Of course not many institutions are using R and Latex but there is a nice little package called knitr which tries to make this a little bit easier. It combines your analysis and documentation in one single document aka PDF.
I would like to show you a little example:

install.packages("knitr")
library("knitr")

this will install knitr in R. So lets go straight ahead with an easy example. What you will write is a so called *.Rnw file. This will have the same structure as a tex-file but it will contain R code as well. But prior document creation keep an eye on your settings: In Rstudio you will find an easy dialogue which will control the knitr behaviour:

Rstudio preferences for knitr/Sweave

Rstudio preferences for knitr/Sweave (click to enlarge)


And if you use something like a default working directory check your default working directory in Rstudio as well as it differs from the one you had set using setwd(“path”):
default path setting in Rstudio

default path setting in Rstudio (click to enlarge)

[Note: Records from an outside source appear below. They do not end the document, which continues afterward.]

formula  symmetry  case  theory  remark  result
hexagonal Hf₄C₂SiGe  P6̄m2  -  MACE-MPA-0 (machine-learned potential)  -  modulus of rigidity (Hill average) 95.40 GPa; modulus of elasticity (Hill average) 240.6 GPa; C11 273.1 GPa; C12 110.5 GPa; C13 115.4 GPa; C33 281.6 GPa
triclinic CaCu₂Sb₂O₄Se₂  P1̄  P on the Se site, 1 in 8  HSE06+D3(BJ)  doubtful  substitution energy 1.39 eV
TiNb4C4  I4/m  -  HISS+SOC  -  calculated bandgap 0.00 eV
monoclinic Hf₆CN₅  P2/m  neutral O at an interstitial site, 24-atom cell, from the pure elements  OFR2  doubtful: it includes the strain energy of another functional's geometry  E_f -0.57 eV
cubic caesium hexafluorosilicate  Fm3̄m  In on the Si site, 1 in 4  PBEsol  -  total spin magnetic moment of the cell 0.998 μB; largest on-site spin moment 0.105 μB
hexagonal Y₃MnAl₃Si₂  P6̄2m  -  PBEsol  not the ground state  C44 101.2 GPa; ν_H 0.197; longitudinal wave velocity of the polycrystalline aggregate 6.596 km s⁻¹; polycrystalline transverse sound velocity 4.053 km s⁻¹; Debye characteristic temperature from elastic data 501.8 K
Co₃Si  -  (100)-oriented film, about 8 Å thick, with Rh for the outermost Co  HSE12s  -  magnetic moment 0.74 μB/atom
Si₂Te  -  Cl on the Te site in a sheet, 1 in 8  HSE06  -  calculated energy separation between the highest filled and lowest empty states 0.000 eV
InAlS₃  -  two-dimensional crystal  GAM  -  ionization energy 7.03 eV
trigonal Hf₃ZrAl₂  P3̄m1  -  PBEsol  -  average DOS within approximately ±0.4 eV of the Fermi level 0.870 states/eV per atom; modulus of rigidity (Hill average) 62.14 GPa; modulus of elasticity (Hill average) 158.3 GPa; highest zone-center phonon frequency of the computed cell 303.9 cm⁻¹; ΔE_mix vs. P63/mmc Zr₂Al and P63/mmc Hf₂Al 4.709 meV per atom; ν_H 0.274
tetragonal Pt₁₂PdIn₃  P4/mmm  neutral In vacancy defect (site 1 of 2), 32-atom cell  r2SCAN  -  average outward displacement of the defect's nearest neighbors -0.062 angstrom; maximum host-atom displacement 0.101 angstrom
γ-manganese tetraphosphide  -  Ru on the Mn site (site 2 of 2), 1 in 8  r2SCAN  -  total spin magnetic moment of the cell 1 μB; largest on-site spin moment 0.874 μB
tetragonal Ti₂Rh  I4/mmm  Au on the Rh site, 1 in 9  TM  -  average DOS within approximately ±0.4 eV of the Fermi level 0.640 states/eV per atom
tetragonal Sr₂SnSb₂  P4/mbm  (100) face, 8.2 Å film  HSEsol+SOC  -  average DOS within approximately ±0.2 eV of the Fermi level 0.458 states/eV per atom
triclinic dimagnesium titanate  P1̄  -  PBEsol  -  reciprocal of the direction-averaged inverse hole effective mass 0.870 m0
Ru2AlP  Cmcm  (100) surface, 7.7 Å film  r2SCAN  -  vacuum work function 4.31 eV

Calculated properties

r²SCAN0 predicts that wurtzite-derived N₃PZn₂ has a calculated least direct gap of 6.13 eV.
DD-r²SCANH gives cristobalite-type BO₄P (on the r2SCAN structure) a calculated least direct gap of 12.36 eV.
HISS predicts that stannite Cu2CdSnSe4 in I-42m (on the r2SCAN structure) has a calculated least direct gap of 1.00 eV. Experimentally, Cu2CdSnSe4 (I-42m) has a band gap of 0.9 eV.
G₀W₀@r²SCAN, plus r²SCAN's shift by spin-orbit coupling gives triclinic Nb₂S₁₁Tl₄ in P1̄ (on the r2SCAN+rVV10 structure) a calculated least direct gap of 2.08 eV.
r²SCAN0 gives orthorhombic F₂S₃SnSr₂ in Pnma (on the r2SCAN structure) a calculated least direct gap of 4.16 eV.
vdW-DF-cx predicts that 1:2 ordered perovskite Ba₃MgO₉Ta₂ has a calculated least direct gap of 3.53 eV.
PBE+U predicts that spinel CdCr₂S₄ in Fd3̄m has a calculated least direct gap of 1.32 eV.
B3LYP gives Al₂Mn₃O₁₂Si₃ garnet a calculated least direct gap of 5.57 eV.
DFT-HSE06 gives orthorhombic B₂Bi₂O₇Zn in Pba2 a calculated least direct gap of 3.98 eV.
TASK gives Ba5In4Te4S7 in Imm2 (on the r2SCAN+rVV10 structure) a calculated least direct gap of 2.33 eV. Experiment gives it a band gap of 2.13 eV (optical absorption edge).
PBE+D3 gives hexagonal O₁₀P₄ in R3c a calculated least direct gap of 5.59 eV.
PBE+U predicts that double perovskite Cs2NaFeCl6 in Fm-3m has a calculated least direct gap of 1.87 eV. When it is measured, the optical gap is 2.48 eV (at 90 K, by optical absorption, on a single crystal).
rVV10 gives perovskite CaO₃Sn a calculated least direct gap of 2.30 eV.
revTPSS predicts that CePO4 in P21/c has a calculated least direct gap of 0.41 eV.
DFT-HSE06 predicts that orthorhombic CuK₂NbS₄ in Fddd (on the r2SCAN+rVV10 structure) has a calculated least direct gap of 3.20 eV.
DFT-HSE06 predicts that orthorhombic Cu₂S₄SiZn in Pmn2₁ has a calculated least direct gap of 2.64 eV. Experiment gives it a smallest direct gap of 3.32 eV (wurtz-stannite, 300 K).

So lets come to the *.Rnw file:

\documentclass{article}
\begin{document}
\title{minimal knitr example in R}
\author{R. Klinger}
\maketitle
this is our workflow:
<<>>=
set.seed(99)
x = 1 + rnorm(200,3,2)
mean(x);var(x)
@
the first two elements of x are \Sexpr{x[1:2]}

<<echo=FALSE>>=
plot(x, main="daily returns of asset X", ylab="returns", xlab="days")
abline(lm(x ~ seq(1,200,1)))
@
\end{document}

Between the “<<>>=” and the “@” you can put your R code. referencing in line using data from R works in our example with \Sexpr{x[1:2]} which will type the first two elements of x in your document directly into one line. If you don’t want code to appear on your PDF you can adjust the “echo” option.
So how to get a document out of it? Store the above code as an *.Rnw file in your working directory, load it into RStudio and press “Compile PDF” or just watch this video:

Isn’t this a cool way to document your work???